Will Bankruptcy Affect My Children?
Dealing with financial troubles is challenging enough when you’re on your own. When kids are depending on you, the situation becomes even more troublesome. Bankruptcy is often the choice of people who are going through financial difficulties. Before looking into any solution, you will have to ask yourself – “will bankruptcy affect my children?” Arizona offers some great protections to kids and here’s a more detailed look at the possibilities.
Arizona Bankruptcy and Children
As you probably know already, certain exemptions apply to your assets and property when you decide to file bankruptcy.
In Arizona, a few of these exemptions apply to the financial wellbeing of children.
The most important exemptions that are relevant to parents include the following:
- Life insurance proceeds of up to 20,000 dollars when the beneficiary is a spouse or a child
- Minor child earnings
- Welfare benefits and unemployment compensations
- A minimum of 75 percent of wages and pension payments
- Money in a trust fund or a bank account for your child
- Deposits in education funds
- Any property or personal belongings that children have bought using their own money
As you can see, the protections are serious. Most of the key savings you have established in your child’s name, as well as most of your wage will be protected.
The only exception is valuables and belongings that you have bought for a child using your own money. In the case of Chapter 7 filing, the bankruptcy trustee may include those in the bankruptcy estate. Depending on the specifics of the situation, some of these personal belongings may have to be used for the purpose of covering a portion of the debt.
The Difference between Chapter 7 and Chapter 13 Bankruptcy Filing
To understand the full scope of bankruptcy filing implications, you will have to understand the difference between Chapter 7 and Chapter 13 bankruptcies.
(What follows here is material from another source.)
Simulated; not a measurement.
{"formula": "Y3Ni2Ge4", "space_group": "C2/m", "property": "Bader charges", "method": {"name": "r²SCAN, with Bader's analysis of the density", "program": "our DFT code", "known_error": "In our tests on over 100 crystals, our DFT code's and VASP's mean charges of an element differed by 0.01 e in the median, and by about 0.3 e at most, in perchlorates, where our DFT code's match a calculation with all the electrons."}, "notes": ["Sites are numbered by element in the order of the structure's list, and are given only where an element's atoms differ by 0.05 e or more.", "A Bader charge is not an oxidation state: in a salt it's usually smaller, and in an alloy it also counts how the atoms share the space.", "Our own script averages the atoms' charges, and gives any maximum of the density on a bond between two like atoms of a non-metal or metalloid to those atoms.", "Electrons between the atoms, as in an electride, count as an atom's unless the density has a maximum there."], "structure": {"cell": {"a": 10.617, "b": 4.13, "c": 8.032, "beta": 106.61}, "sites": [["Y", "2a", 0, 0, 0], ["Y", "4i", 0.3757, 0, 0.3072], ["Ni", "4i", 0.3065, 0, 0.6292], ["Ge", "4i", 0.0922, 0, 0.3993], ["Ge", "4i", 0.2913, 0, 0.9226]], "relaxed_in": "r²SCAN", "starting_structure": "a calculated one from the Open Quantum Materials Database"}, "values": {"mean_charges_e": {"Y": 1.63, "Ni": -0.46, "Ge": -0.99}, "charges_of_unlike_sites_e": {"Ge1": -0.91, "Ge2": -1.08}, "mean_basin_volumes_Å3": {"Y": 15.6, "Ni": 14.9, "Ge": 23.0}}, "ground_state": {"method": "r²SCAN", "program": "our DFT code", "energy_above_hull_meV_per_atom": 6, "magnetic_order": "none"}, "run_times": {"this_property": ["Our DFT code, r²SCAN single point with Bader charges (9 atoms, 576 k-points): 19 s on 16 vCPUs (AMD EPYC)."]}}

A Chapter 7 bankruptcy comes with debt discharge. This is why the bankruptcy estate has to be established and used to pay off debt, using existing assets as a collateral.in Arizona, there are certain exemptions. These are the valuable, property and savings that can’t be included in the estate.
Chapter 13 bankruptcies are different. There will be no debt discharge. Instead, the debtor will be provided with a payment plan spanning over the course of three to five years. Over this period, the debtor will be responsible for making creditor payments that are determined by court and the trustee.
As long as the debtor is capable of making these payments, they will not face issues as far as personal assets are concerned. The property, savings and belongings of all family members will be protected. Generally speaking, Chapter 13 bankruptcies do not pose the complications that typically come with Chapter 7 bankruptcy planning.
Be Careful about Suspicious Transfers!
Because the bank accounts and trust funds of kids are protected during the parent’s bankruptcy, some individuals may consider those as financial tools for the protection of assets.
Making a big transfer to a child’s bank account may seem like a good idea shortly before the bankruptcy filing. If you’re considering this possibility in an attempt to keep some of your savings, however, you should know that the idea is a bad one.
Massive transfers before bankruptcy filing could be seen as a fraud attempt. They will eventually make the discharge impossible. Depending on the scope of the fraud attempt, the individual may even be prosecuted.
Being worried about your children when you’re facing financial difficulties is normal. Still, you shouldn’t do anything impulsive in an attempt to protect assets. Keep asking yourself – “could bankruptcy affect my children?” Talking to an experienced bankruptcy attorney will give you a much better idea about what you can do to ensure the financial stability of your kids.